Separable Equations

In general, it may not be possible to find solutions of $y^\prime = f(x,y)$ , where $f$ is an arbitrary continuous function. But there are special cases of the function $f$ for which the above equation can be solved. One such set of equations is

$$\index{Separable Equations} y^\prime = g (y) h(x).$$ (7.2.1)

The Equation (7.2.1) is called a SEPARABLE EQUATION and is equivalent to

$$\frac{1}{g(y)} \frac{dy}{dx} = h(x).$$

Integrating with respect to $x,$ we get

$$H(x) = \int h(x) dx = \int \frac{1}{g(y)} \frac{dy}{dx} dy = \int \frac{dy}{g(y)} = G(y) + c,$$

where $c$ is a constant.
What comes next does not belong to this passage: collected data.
First-principles data

ScNbGe₂Te₂ (P4mm) by r2SCAN => DOS within ~0.2 eV of EF 0.306 states/eV per atom
ordered FeS₀.₅Se₀.₅ (P4mm) by rVV10 (remark: doubtful) => DOS within ~0.2 eV of EF 0.639 states/eV per atom, mean carrier speed at the Fermi energy 2.659 10⁵ m/s, VRH shear modulus G 26.41 GPa, aggregate Young's modulus Y (VRH) 67.09 GPa, elastic constant C11 132.1 GPa, elastic constant C12 68.54 GPa
PdNiSi (F-43m) by WC => DOS within ~0.2 eV of EF 0.618 states/eV per atom, mean carrier speed at the Fermi energy 6.574 10⁵ m/s
Ga₂Al₂NAs₃ (R3m) by PBE => DOS within ~0.2 eV of EF 0.078 states/eV per atom
tetragonal WB, ε_biax = +1.6% in the (001) plane by LDA => DOS within ~0.2 eV of EF 0.311 states/eV per atom
TiCoSi (P-62m), uniaxially strained by -2% along [1-100] by PBEsol => DOS within ~0.2 eV of EF 0.680 states/eV per atom, strain energy 4.136 meV per atom, uniaxial stress (+ tensile, − compressive) -5.344 GPa
MgLu₂In (Fm-3m) by PBEsol => DOS within ~0.2 eV of EF 0.677 states/eV per atom, mean carrier speed at the Fermi energy 3.667 10⁵ m/s, VRH shear modulus G 29.30 GPa, aggregate Young's modulus Y (VRH) 75.81 GPa, elastic constant C11 72.15 GPa, elastic constant C12 55.81 GPa
Ag3CuIn4 (Pmm2) by PBE => DOS within ~0.2 eV of EF 0.376 states/eV per atom
AgIn (P3m1), ε_biax = +2.4% in the (0001) plane by SCAN (remark: doubtful: the k-mesh, or the interpolation on it, may be too coarse) => DOS within ~0.2 eV of EF 0.330 states/eV per atom
cubic perovskite RbBiO3 (Pm-3m), on the lattice of CsBiO3 by PBEsol => DOS within ~0.2 eV of EF 0.515 states/eV per atom
fluorite-type NiSi₂, uniaxially strained by +1.2% along [001] by PBE => DOS within ~0.2 eV of EF 0.305 states/eV per atom, mean carrier speed at the Fermi energy 6.814 10⁵ m/s, strain energy 0.470 meV per atom, uniaxial stress (+ tensile, − compressive) 0.940 GPa
Ti₂Ni₂GeSi₃ (Pm), ε_biax = +2% in the (001) plane by LDA => DOS within ~0.2 eV of EF 0.608 states/eV per atom, strain energy 7.028 meV per atom, average of the two in-plane principal stresses (tension taken as positive) 4.117 GPa
HfMoS₅ (Pm) by PBEsol => DOS within ~0.2 eV of EF 0.415 states/eV per atom
AlInMnNi (P4/mmm), +3% (001) biaxial strain, out-of-plane dimension fixed by r2SCAN => DOS within ~0.2 eV of EF 0.453 states/eV per atom, spin polarisation of the electronic states near the Fermi level -9.87 %, maximum local spin moment 3.546 μ_B
A15 V₃Ge (Pm-3n), ε_biax = -3% in the (001) plane by LDA => DOS within ~0.2 eV of EF 1.053 states/eV per atom, strain energy 16.12 meV per atom, average of the two in-plane principal stresses (tension taken as positive) -9.713 GPa
KIn₂CSb (P4mm) by LDA (remark: doubtful) => DOS within ~0.2 eV of EF 0.308 states/eV per atom
FeCoCuPb (F-43m) by WC (remark: doubtful) => DOS within ~0.2 eV of EF 0.420 states/eV per atom, spin polarisation of the electronic states near the Fermi level -4.66 %
V2SnSiH2 (Pmm2), on the lattice of V2SnGeH2 by PW91 => DOS within ~0.2 eV of EF 0.505 states/eV per atom
MoVS₄ (P-6m2) by PBE+D3(BJ) => DOS within ~0.2 eV of EF 0.315 states/eV per atom, spin polarisation of the electronic states near the Fermi level -36.60 %, maximum local spin moment 0.606 μ_B
AlSb (Pmmn), +1.6% biaxial strain in the (100) plane, other dimensions held by PBEsol => DOS within ~0.2 eV of EF 0.500 states/eV per atom, mean carrier speed at the Fermi energy 7.290 10⁵ m/s, strain energy 5.391 meV per atom, average of the two in-plane principal stresses (tension taken as positive) 2.084 GPa
NbMo₂CrN₄ (P2/m), ε_biax = +3% in the (100) plane by LDA => DOS within ~0.2 eV of EF 0.563 states/eV per atom, maximum local spin moment 0.000 μ_B
PtNiGeSi (Pm), ε_biax = +3% in the (100) plane by r2SCAN+rVV10 => DOS within ~0.2 eV of EF 0.289 states/eV per atom
β-Mo₂N, +2.4% (001) biaxial strain, out-of-plane dimension fixed by LDA => DOS within ~0.2 eV of EF 0.708 states/eV per atom
Zr₂Ti₂NbN₅ (Immm) by PBE => DOS within ~0.2 eV of EF 0.418 states/eV per atom
Mo₆PtAl (Pm-3), uniaxially strained by -2% along [001] by PBEsol (remark: doubtful) => DOS within ~0.2 eV of EF 0.605 states/eV per atom
InFe₂GaO₆ (P-3m1) by PBE (remark: doubtful) => DOS within ~0.2 eV of EF 0.621 states/eV per atom, spin polarisation of the electronic states near the Fermi level 21.32 %
IrCo2Si6 (Immm) by PBEsol => DOS within ~0.2 eV of EF 0.332 states/eV per atom
HAuO₂ (Pmn2₁), under 10 GPa by PBE => DOS within ~0.2 eV of EF 0.380 states/eV per atom
HfTa₂WC₄ (R3m) by PBEsol => DOS within ~0.2 eV of EF 0.299 states/eV per atom
Hf3Zr3O2 (C2), +1% biaxial strain in the (001) plane by PBEsol => DOS within ~0.2 eV of EF 0.653 states/eV per atom, strain energy 2.761 meV per atom, average of the two in-plane principal stresses (tension taken as positive) 2.720 GPa
GdCo₂SnGe (I4mm) by PBE => DOS within ~0.2 eV of EF 0.744 states/eV per atom, spin polarisation of the electronic states near the Fermi level 2.55 %, maximum local spin moment 6.784 μ_B
SrZrSb2 (R-3m), on the lattice of SrZrBi2 by PBEsol => DOS within ~0.2 eV of EF 0.253 states/eV per atom, mean carrier speed at the Fermi energy 5.552 10⁵ m/s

Hence, its implicit solution is

$$G(y) + c = H(x).$$

EXAMPLE 7.2.1  

1. Solve: $y^\prime = y (y-1).$
   Solution: Here, $g(y) = y \; (y-1)$ and $h(x) = 1.$ Then
   $$\int \frac{dy}{y \; (y-1)} = \int dx.$$
   By using partial fractions and integrating, we get
   $$y = \frac{1}{1 - e^{x+c}}\;,$$
   where $c$ is a constant of integration.
2. Solve $y^\prime = y^2.$
   Solution: It is easy to deduce that $y = -\displaystyle\frac{1}{x+c}$ , where $c$ is a constant; is the required solution.

   Observe that the solution is defined, only if $x + c \neq 0$ for any $x.$ For example, if we let $y(0) = a,$ then $y = -\displaystyle\frac{a}{ax - 1}$ exists as long as $a x - 1 \neq 0.$